§ Set of tasks:
• 1. What does the message on programming puzzles say about these points?
(a) On what date was it sent?
(b) Whom have the puzzles helped the recruiters find?
(c) When did the writer's internship end?
• 2. Which different words in the message on programming puzzles end in "ly"? List each one once, in order of first appearance.
• 3. Does each statement agree with the message on programming puzzles? Reply yes or no for each and quote the words that decide it.
(a) Facebook's hiring practices produce more false negatives than false positives.
(b) Facebook has fired a large number of people for incompetence.
(c) The writer is a representative of Facebook.

§ Text shown:

== == ==

[Baypiggies] Programming Puzzles (discussion forked from Salary Ranges)

Andrew Akira Toulouse andrew at atoulou.se
Wed Feb 17 23:06:14 CET 2010

Getting rid of puzzles at Facebook is a suggestion they are unlikely
to agree with, as it has worked well for them. I know firsthand that
the puzzles have helped the recruiters find several highly skilled
candidates who have become productive employees there. They are not
only looking for the best communicators, but excellent
problem-solvers. When I said their hiring practices haven't scaled, I
meant that there are more false negatives than false positives - that
is, they pass over good hires but very rarely make poor hiring
decisions, and have fired very few people for incompetence, which they
are not afraid to do. I know a lot of people at Facebook and the only
person I can think of who started to approach the lone ranger
stereotype was someone who was working on an extremely hard
optimization problem that required heavy engineering experience and
rare algorithmic talent.

 That said, I asked if you have any bug reports for the puzzlebot, as
I can pass them on. I'm not a representative of Facebook, and my
internship ended a few months ago. but I still have connections.

== == ==

§ Input data:
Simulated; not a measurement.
{"formula": "TlYS2", "space_group": "R-3m", "property": "Seebeck coefficient against doping and temperature", "of": {"carriers": "electrons"}, "method": {"name": "Boltzmann equation at a constant relaxation time, on r²SCAN's bands with spin–orbit coupling and without rVV10", "program": "The DFT code and BoltzTraP2 26.3.1", "known_error": "In our only tests with gaps over 1 eV in r²SCAN, on three oxides and TiCoSb, whose gaps reach 2.2 eV, it fell short of all 14 measured coefficients, typically by a third."}, "notes": ["BoltzTraP2 interpolated the bands from 164 k-points that symmetry leaves distinct, and misses further points near the edges by about 1 meV.", "Each mass is that of one parabolic band with as many electrons and the same conductivity or Seebeck coefficient.", "The values without an axis are for grains of all orientations side by side.", "While one sign of carrier conducts, the coefficient depends on how the relaxation time changes with energy, and not on its length. The second set of values has scattering in proportion to the density of states, which in doped crystals missed measurements by more, nearly always falling short, and sometimes had the wrong sign.", "Doping only moves the Fermi level in the static crystal's bands, which is crude at 10²¹ per cm³. Phonon drag and polarons are left out, and whether the crystal can be so doped or so heated isn't calculated.", "The remaining notes are on the crystal's structure and ground state.", "The gap in r²SCAN+rVV10 is typically 20 to 30% too narrow, by our tests.", "With spin–orbit coupling a gap in r²SCAN+rVV10 is usually too narrow, so it needn't be nearer the real one than the gap without."], "caution": "Some of these results are doubtful; see the notes after them.", "structure": {"cell": {"a": 3.994, "c": 22.37}, "sites": [["Tl", "3a", 0, 0, 0], ["Y", "3b", 0, 0, 0.5], ["S", "6c", 0, 0, 0.2334]], "relaxed_in": "r²SCAN+rVV10", "starting_structure": "a calculated one from the Materials Project"}, "values": {"net_doping_per_cm3": [1e+18, 1e+19, 1e+20, 1e+21], "seebeck_coefficient_microvolt_per_K": {"300 K": [-612, -414, -221, -66], "600 K": [-696, -498, -302, -125], "900 K": [-751, -553, -356, -172]}, "seebeck_coefficient_with_scattering_by_density_of_states_microvolt_per_K": {"300 K": [-571, -374, -187, -40], "600 K": [-650, -452, -256, -74], "900 K": [-692, -495, -298, -109]}, "seebeck_coefficient_by_axis_microvolt_per_K": {"a": {"300 K": [-620, -422, -228, -72], "600 K": [-708, -510, -314, -138], "900 K": [-768, -570, -374, -191]}, "c": {"300 K": [-603, -406, -213, -57], "600 K": [-680, -482, -285, -103], "900 K": [-722, -524, -326, -136]}}, "conductivity_over_relaxation_time_1e18_per_ohm_m_s": {"300 K": [0.026, 0.26, 2.6, 28], "600 K": [0.027, 0.27, 2.7, 26], "900 K": [0.025, 0.25, 2.5, 24]}, "conductivity_over_relaxation_time_by_axis_1e18_per_ohm_m_s": {"a": {"300 K": [0.021, 0.21, 2.2, 25], "600 K": [0.023, 0.23, 2.3, 25], "900 K": [0.024, 0.24, 2.4, 24]}, "c": {"300 K": [0.036, 0.36, 3.6, 33], "600 K": [0.034, 0.34, 3.3, 29], "900 K": [0.029, 0.29, 2.8, 25]}}, "undoped_seebeck_coefficient_microvolt_per_K": {"900 K": 396}, "undoped_seebeck_coefficient_with_scattering_by_density_of_states_microvolt_per_K": {"900 K": 888}, "undoped_seebeck_coefficient_by_axis_microvolt_per_K": {"a": {"900 K": 223}, "c": {"900 K": 556}}, "undoped_conductivity_over_relaxation_time_1e18_per_ohm_m_s": {"900 K": 0.00034}, "undoped_conductivity_over_relaxation_time_by_axis_1e18_per_ohm_m_s": {"a": {"900 K": 0.00024}, "c": {"900 K": 0.00053}}, "undoped_carriers_of_each_sign_per_cm3": {"900 K": 3700000000000000.0}, "fermi_level_above_the_conduction_band_bottom_eV": {"300 K": [-0.12, -0.06, 0.01, 0.15], "600 K": [-0.29, -0.17, -0.04, 0.13], "900 K": [-0.48, -0.31, -0.12, 0.1]}, "conductivity_mass_in_electron_masses": {"300 K": [1.1, 1.1, 1.1, 1.0], "600 K": [1.1, 1.1, 1.1, 1.1], "900 K": [1.1, 1.1, 1.1, 1.2]}, "seebeck_mass_in_electron_masses": {"300 K": [2.5, 2.5, 2.5, 2.3], "600 K": [2.4, 2.4, 2.4, 2.4], "900 K": [2.4, 2.5, 2.5, 2.5]}, "highest_power_factor_over_relaxation_time_1e10_W_per_m_K2_s": {"300 K": 15, "600 K": 41, "900 K": 72}, "doping_at_that_power_factor_per_cm3": {"300 K": 3e+20, "600 K": 8e+20, "900 K": 1e+21}, "seebeck_coefficient_at_that_power_factor_microvolt_per_K": {"300 K": -137, "600 K": -137, "900 K": -172}, "gap_of_these_bands_eV": 1.64}, "ground_state": {"method": "r²SCAN+rVV10", "program": "dft", "energy_above_hull_meV_per_atom": 0, "magnetic_order": "none"}, "notes_on_the_results": {"notes": ["The bands have a gap of 1.64 eV, against a gap of 1.78 eV without spin–orbit coupling.", "Within 0.3 eV of their bottom, the conduction bands have minima at the zone-boundary point k = (0, 0.5, 1) (3 valleys). Here k is in the reciprocal axes of the conventional cell. Valleys with a barrier of under 15 meV between them count as one.", "The undoped values hang on the gap, and the coefficient above all on the assumption that electrons and holes have the same relaxation time. At 900 K they hold only for a perfect crystal, since a real one's defects can outnumber so few carriers. At 900 K the coefficient can be tens of μV/K off, since the sums count no state over 18 kT from the Fermi level. At 300 and 600 K the gap is too wide for the sums to give them.", "The highest power factor is sought among the dopings of 10¹⁷ to 10²¹ per cm³ that give the coefficient the carriers' own sign, and leave the Fermi level within 0.5 eV of the gap. At 900 K it is still rising at one of those limits.", "The remaining notes are on the crystal's structure and ground state.", "An estimate puts this formula's other structure higher. It rests on a stored DFT result in the DFT code's r²SCAN, shifted by a fit to the scale of the DFT code's r²SCAN+rVV10. Only the shift depends on a structure that a learned potential relaxed."]}, "run_times": {"this_property": ["r²SCAN single point, 2 runs (4 atoms): 3 s (100 k-points) and 6 s (400 k-points) on 4 vCPUs (AMD EPYC).", "r²SCAN single point with band energies, 3 runs (4 atoms, 100 k-points): from 5 s (bands at 19 k-points) to 7 s (bands at 80 k-points) on 4 vCPUs (AMD EPYC), summing to 18 s.", "r²SCAN+SOC single point with band energies, 2 runs (4 atoms, 100 k-points): 7 s (bands at 27 k-points) and 10 s (bands at 50 k-points) on 4 vCPUs (Intel Xeon).", "r²SCAN+SOC single point with band energies (4 atoms, 100 k-points, bands at 127 k-points): 8 s on 16 vCPUs (AMD EPYC).", "BoltzTraP2, band interpolation and Boltzmann transport (4 atoms, 5 bands, 164 irreducible k-points): 6 s on 4 vCPUs (AMD EPYC).", "BoltzTraP2, band interpolation and search for valleys (4 atoms, 5 bands, 164 irreducible k-points): 4 s on 4 vCPUs (AMD EPYC).", "Together these used 5.7 vCPU-minutes."]}}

== == ==

§ Solution list:
• 1.
(a) Wed Feb 17, 2010
(b) Several highly skilled candidates who have become productive employees at Facebook
(c) A few months ago

• 2.
- unlikely
- highly
- only
- rarely
- extremely

• 3.
(a) Yes: "there are more false negatives than false positives"
(b) No: "have fired very few people for incompetence"
(c) No: "I'm not a representative of Facebook"